The group was formed after Ackamoor had returned to Antioch from a spell in L.A. under the wing of influential saxophonist Charles Tyler. Pianist Lester Knibbs had been appointed to the Antioch college music department as an assistant professor and had followed a similar path to avant-garde pioneer, Cecil Taylor. “They both came from the classical tradition,” explains Ackamoor, “but also understood jazz and avant-garde improvisation.” Ackamoor and Knibbs started as a duet before Ackamoor met three musicians from Wright-Patterson Air Force base near Dayton. Ackamoor continues, “They would come to Yellow Springs because they could find marijuana there. They were called ‘the three Steves’: Steve Maniscoso, an Italian, Steve Rumboat, a white American and Oakland Steve, a black musician playing flute.

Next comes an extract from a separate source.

1050.0, "ZBL": 1210.0}}}}, {"energy_eV": 3000, "area_Å²": {"r²SCAN": 0.541, "LDA": 0.539, "PBE0": 0.54, "MP2": 0.542, "ZBL": 0.56, "Kr–C": 0.576, "Molière": 0.641}, "formulas'_errors_in_%_of_r²SCAN's_area": {"ZBL": 3.5, "Kr–C": 6.5, "Molière": 18.5}, "nuclear_stopping": {"Mn on Co": {"energy_in_the_laboratory_eV": 5797, "eV_Å²": {"r²SCAN": 1570.0, "ZBL": 1620.0}}, "Co on Mn": {"energy_in_the_laboratory_eV": 6218, "eV_Å²": {"r²SCAN": 1680.0, "ZBL": 1740.0}}}}]}, "electronic_states": {"about": "In r²SCAN. The screening is the energy as a share of the bare nuclei's repulsion. The spin is the excess of electrons with one spin over those with the other, or 2S. Where S² is well over S(S + 1), the determinant mixes several spin states, and its spin needn't be the true ground state's. Other methods' spins are given where their lowest configuration's differs. A dipole is positive if the second atom's end is. The next configuration's energy is over the lowest's, and is given only where one that was run lies within 1 eV, other than by the coupling of its spins alone.", "values": [{"distance_Å": 0.25, "screening": 0.189, "electrons": "22 σ, 24 π, 6 δ", "spin": 4, "S²": 6.0, "highest_filled_level_eV": -5.01, "dipole_D": -0.29, "spin_in_other_methods": {"LDA": 2, "ωB97M-V": 2, "MP2": 2, "CCSD(T)": 2}, "next_configuration_eV": 0.13, "starts_tried": 17}, {"distance_Å": 0.3, "screening": 0.146, "electrons": "23 σ, 24 π, 5 δ", "spin": 2, "S²": 2.01, "highest_filled_level_eV": -4.97, "dipole_D": -0.22, "next_configuration_eV": 0.17, "starts_tried": 20}, {"distance_Å": 0.35, "screening": 0.116, "electrons": "23 σ, 24 π, 5 δ", "spin": 2, "S²": 2.02, "highest_filled_level_eV": -3.71, "dipole_D": -1.8, "spin_in_other_methods": {"Hartree–Fock": 0, "MP2": 0, "CCSD(T)": 0}, "next_configuration_eV": 0.68, "starts_tried": 16}, {"distance_Å": 0.4, "screening": 0.0939, "electrons": "23 σ, 24 π, 5 δ", "spin": 2, "S²": 2.01, "highest_filled_level_eV": -5.24, "dipole_D": -2.49, "starts_tried": 20}, {"distance_Å": 0.45, "screening": 0.074, "electrons": "24 σ, 24 π, 4 δ", "spin": 0, "S²": 0.0, "highest_filled_level_eV": -5.55, "dipole_D": -1.26, "next_configuration_eV": 1.0, "starts_tried": 14}, {"distance_Å": 0.5, "screening": 0.0572, "electrons": "24 σ, 24 π, 4 δ", "spin": 0, "S²": 0.0, "highest_filled_level_eV": -5.21, "dipole_D": -1.32, "next_configuration_eV": 0.11, "starts_tried": 17}, {"distance_Å": 0.6, "screening": 0.0348, "electrons": "25 σ, 22 π, 5 δ", "spin": 4, "S²": 6.0, "highest_filled_level_eV": -4.54, "dipole_D": -0.4, "next_configuration_eV": 0.02, "starts_tried": 25}, {"distance_Å": 0.7, "screening": 0.022, "electrons": "24 σ, 22 π, 6 δ", "spin": 4, "S²": 6.03, "highest_filled_level_eV": -4.3, "dipole_D": -1.5, "next_configuration_eV": 0.7, "starts_tried": 26}, {"distance_Å": 0.8, "screening": 0.0143, "electrons": "24 σ, 22 π, 6 δ", "spin": 4, "S²": 6.03, "highest_filled_level_eV": -4.42, "dipole_D": -1.62, "next_configuration_eV": 0.36, "starts_tried": 26}, {"distance_Å": 0.9, "screening": 0.00939, "electrons": "24 σ, 21 π, 7 δ", "spin": 2, "S²": 2.18, "highest_filled_level_eV": -3.53, "dipole_D": -1.35, "spin_in_other_methods": {"MP2": 4}, "next_configuration_eV": 0.05, "starts_tried": 23}, {"distance_Å": 1.0, "screening": 0.00601, "electrons": "25 σ, 20 π, 7 δ", "spin": 2, "S²": 2.01, "highest_filled_level_eV": -3.6, "dipole_D": -0.18, "next_configuration_eV": 0.02, "starts_tried": 21}, {"distance_Å": 1.1, "screening": 0.00376, "electrons": "25 σ, 20 π, 7 δ", "spin": 2, "S²": 2.01, "highest_filled_level_eV": -3.68, "dipole_D": -0.26, "next_configuration_eV": 0.24, "starts_tried": 23}, {"distance_Å": 1.2, "screening": 0.00234, "electrons": "25 σ, 20 π, 7 δ", "spin": 2, "S²": 2.01, "highest_filled_level_eV": -3.74, "dipole_D": -0.29, "spin_in_other_methods": {"LDA": 0, "MP2": 0}, "next_configuration_eV": 0.07, "starts_tried": 43}, {"distance_Å": 1.3, "screening": 0.00148, "electrons": "25 σ, 20 π, 7 δ", "spin": 2, "S²": 2.02, "highest_filled_level_eV": -3.77, "dipole_D": -0.33, "spin_in_other_methods": {"LDA": 0, "Hartree–Fock": 4, "MP2": 0, "CCSD(T)": 0}, "next_configuration_eV": 0.09, "starts_tried": 45}, {"distance_Å": 1.4, "screening": 0.000866, "electrons": "24 σ, 22 π, 6 δ", "spin": 4, "S²": 6.07, "highest_filled_level_eV": -3.16, "dipole_D": -0.72, "spin_in_other_methods": {"MP2": 0}, "next_configuration_eV": 0.38, "starts_tried": 34}, {"distance_Å": 1.5, "screening": 0.000477, "electrons": "24 σ, 22 π, 6 δ", "spin": 4, "S²": 6.11, "highest_filled_level_eV": -3.49, "dipole_D": -0.54, "spin_in_other_methods": {"MP2": 2}, "next_configuration_eV": 0.45, "starts_tried": 35}, {"distance_Å": 1.6, "screening": 0.000246, "electrons": "24 σ, 22 π, 6 δ", "spin": 4, "S²": 6.18, "highest_filled_level_eV": -3.75, "dipole_D": -0.43, "spin_in_other_methods": {"MP2": 2}, "next_configuration_eV": 0.39, "starts_tried": 40}, {"distance_Å": 1.8, "screening": -7.43e-05, "electrons": "25 σ, 22 π, 5 δ", "spin": 6, "S²": 12.12, "highest_filled_level_eV": -3.96, "dipole_D": -0.67, "spin_in_other_methods": {"LDA": 4, "Hartree–Fock": 4, "MP2": 4}, "next_configuration_eV": 0.59, "starts_tried": 45}, {"distance_Å": 2.0, "screening": -0.00022, "electrons": "25 σ, 22 π, 5 δ", "spin": 6, "S²": 12.18, "highest_filled_level_eV": -3.72, "dipole_D": -0.69, "spin_in_other_methods": {"PBE0": 8, "Hartree–Fock": 8, "MP2": 8, "CCSD(T)": 8}, "next_configuration_eV": 0.17, "starts_tried": 40}]}, "convergence_with_the_basis": [{"distance_Å": 0.35, "r²SCAN_eV": {"double_zeta": 3278.5, "triple_zeta": 3214.8, "quadruple_zeta": 3212.2}, "triple_over_quadruple_in_%": 0.1}, {"distance_Å": 0.7, "r²SCAN_eV": {"double_zeta": 314.0, "triple_zeta": 305.0, "quadruple_zeta": 304.0}, "triple_over_quadruple_in_%": 0.3}, {"distance_Å": 1.1, "r²SCAN_eV": {"double_zeta": 34.05, "triple_zeta": 33.2, "quadruple_zeta": 33.17}, "triple_over_quadruple_in_%": 0.1}, {"distance_Å": 1.5, "r²SCAN_eV": {"double_zeta": 3.176, "triple_zeta": 3.092, "quadruple_zeta": 3.09}, "triple_over_quadruple_in_%": 0.1}], "against_VASP": {"about": "How close VASP's PAW files can come. These are other runs than those above: r²SCAN without spin and with Fermi smearing of 0.3 eV, for the pair and its atoms, so that both codes treat spin and occupations alike. The values are free energies. VASP had its PBE-made files, a cubic box of 11 Å and the stated cutoff. Its error is against PySCF with all electrons, and includes those of its frozen cores, its overlapping spheres, its cutoff and its box, and that of PySCF's basis. The box's reached 3.5% in tests with Cs, at 3 eV. VASP's error is given as a percentage only where the all-electron repulsion is over 3 eV. A null is a run that didn't converge or finish, as VASP's may not where its spheres overlap far.", "values": [{"distance_Å": 0.9, "all_electrons_eV": 94.83, "VASP_eV": {"Mn and Co at 400 eV": 27.86, "Mn_pv and Co_pv at 400 eV": 111.1, "Mn_sv_GW and Co_sv_GW at 900 eV": 151.1}, "error_in_%": {"Mn and Co at 400 eV": -70.6, "Mn_pv and Co_pv at 400 eV": 17.2, "Mn_sv_GW and Co_sv_GW at 900 eV": 59.3}}, {"distance_Å": 1.0, "all_electrons_eV": 51.79, "VASP_eV": {"Mn and Co at 400 eV": 12.33, "Mn_pv and Co_pv at 400 eV": 53.82, "Mn_sv_GW and Co_sv_GW at 900 eV": 74.51}, "error_in_%": {"Mn and Co at 400 eV": -76.2, "Mn_pv and Co_pv at 400 eV": 3.9, "Mn_sv_GW and Co_sv_GW at 900 eV": 43.9}}, {"distance_Å": 1.1, "all_electrons_eV": 26.57, "VASP_eV": {"Mn and Co at 400 eV": 4.332, "Mn_pv and Co_pv at 400 eV": 26.03, "Mn_sv_GW and Co_sv_GW at 900 eV": 35.47}, "error_in_%": {"Mn and Co at 400 eV": -83.7, "Mn_pv and Co_pv at 400 eV": -2.0, "Mn_sv_GW and Co_sv_GW at 900 eV": 33.5}}, {"distance_Å": 1.2, "all_electrons_eV": 12.28, "VASP_eV": {"Mn and Co at 400 eV": 0.785, "Mn_pv and Co_pv at 400 eV": 12.97, "Mn_sv_GW and Co_sv_GW at 900 eV": 15.71}, "error_in_%": {"Mn and Co at 400 eV": -93.6, "Mn_pv and Co_pv at 400 eV": 5.6, "Mn_sv_GW and Co_sv_GW at 900 eV": 27.9}}, {"distance_Å": 1.3, "all_electrons_eV": 4.412, "VASP_eV": {"Mn and Co at 400 eV": -0.78, "Mn_pv and Co_pv at 400 eV": 6.435, "Mn_sv_GW and Co_sv_GW at 900 eV": 5.7}, "error_in_%": {"Mn and Co at 400 eV": -117.7, "Mn_pv and Co_pv at 400 eV": 45.8, "Mn_sv_GW and Co_sv_GW at 900 eV": 29.2}}, {"distance_Å": 1.4, "all_electrons_eV": 0.102, "VASP_eV": {"Mn and Co at 400 eV": -1.935, "Mn_pv and Co_pv at 400 eV": 2.539, "Mn_sv_GW and Co_sv_GW at 900 eV": 0.612}}, {"distance_Å": 1.5, "all_electrons_eV": -2.257, "VASP_eV": {"Mn and Co at 400 eV": -2.946, "Mn_pv and Co_pv at 400 eV": -0.168, "Mn_sv_GW and Co_sv_GW at 900 eV": -2.023}}, {"distance_Å": 1.6, "all_electrons_eV": -3.511, "VASP_eV": {"Mn and Co at 400 eV": -3.698, "Mn_pv and Co_pv at 400 eV": -2.104, "Mn_sv_GW and Co_sv_GW at 900 eV": -3.383}}, {"distance_Å": 1.8, "all_electrons_eV": -4.312, "VASP_eV": {"Mn and Co at 400 eV": -4.297, "Mn_pv and Co_pv at 400 eV": -3.946, "Mn_sv_GW and Co_sv_GW at 900 eV": -4.258}}, {"distance_Å": 2.0, "all_electrons_eV": null, "VASP_eV": {"Mn and Co at 400 eV": -4.068, "Mn_pv and Co_pv at 400 eV": -4.009, "Mn_sv_GW and Co_sv_GW at 900 eV": -4.063}}, {"distance_Å": 2.2, "all_electrons_eV": null, "VASP_eV": {"Mn and Co at 400 eV": -3.522, "Mn_pv and Co_pv at 400 eV": -3.509, "Mn_sv_GW and Co_sv_GW at 900 eV": -3.524}}]}, "notes_on_the_results": {"doubts": ["At 1.4, 1.5, 1.6, 1.8 Å a coupled-cluster amplitude is over 0.25, so one determinant describes the pair poorly, and MP2 and CCSD(T) are less sure there.", "At 1.1, 1.2, 1.3, 1.4, 1.5, 1.6 Å MP2 is over 1.5 eV and over 10% from CCSD(T), so its second order isn't enough there."]}, "run_times": ["a free atom's levels in PySCF, in r²SCAN and then Hartree–Fock, to choose its frozen core, 2 runs (1 atoms): 7 s each on 16 vCPUs (AMD EPYC).", "all-electron runs of a free atom in PySCF: a search of its configurations in r²SCAN, and then LDA, PBE0, ωB97M-V, Hartree–Fock, MP2 and CCSD(T), 2 runs (1 atoms): 37 to 148 s each on 16 vCPUs (AMD EPYC).", "all-electron runs of the pair at each distance in PySCF: a search of its configurations in r²SCAN, and then LDA, PBE0, ωB97M-V, Hartree–Fock, MP2 and CCSD(T) (2 atoms): 8,488 s on 32 vCPUs (AMD EPYC).", "a search of the pair's configurations, in all-electron Hartree–Fock in PySCF (2 atoms): 2,519 s on 16 vCPUs (Intel Xeon).", "all-electron runs of a free atom in PySCF, from each high-spin filling of its s and d orbitals: r²SCAN, LDA, PBE0, ωB97M-V, Hartree–Fock, MP2 and CCSD(T), 2 runs (1 atoms): 79 to 153 s each on 16 vCPUs (Intel Xeon).", "all-electron r²SCAN single points without spin in PySCF, of the pair and its atoms (2 atoms): 184 s on 16 vCPUs (AMD EPYC)."]}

Oakland Steve left the air force and then Margaux Simmons arrived – that is the quintet featured on these recordings. You also hear a vocalist called Peggy Pettitt, another Antioch student who became quite famous in movies; she starred in the film Black Girl soon afterwards in 1972.

This concert is the only professional recording of The Collective from a performance at Kelly Hall in August 1971. “After this, I think the Steves went back to Wright-Patterson,” continues Ackamoor, “and The Collective just naturally evolved and transitioned into the Pyramids. I felt like The Collective was my birth as a composer; we created such a tapestry of sound because Lester had the talent to play enormous arpeggios and colours on the piano, both classically and as improvisation. Our music was just a natural expression, coming from our souls, our hearts and our minds. A channel from above… But it was not pre-designed in any way.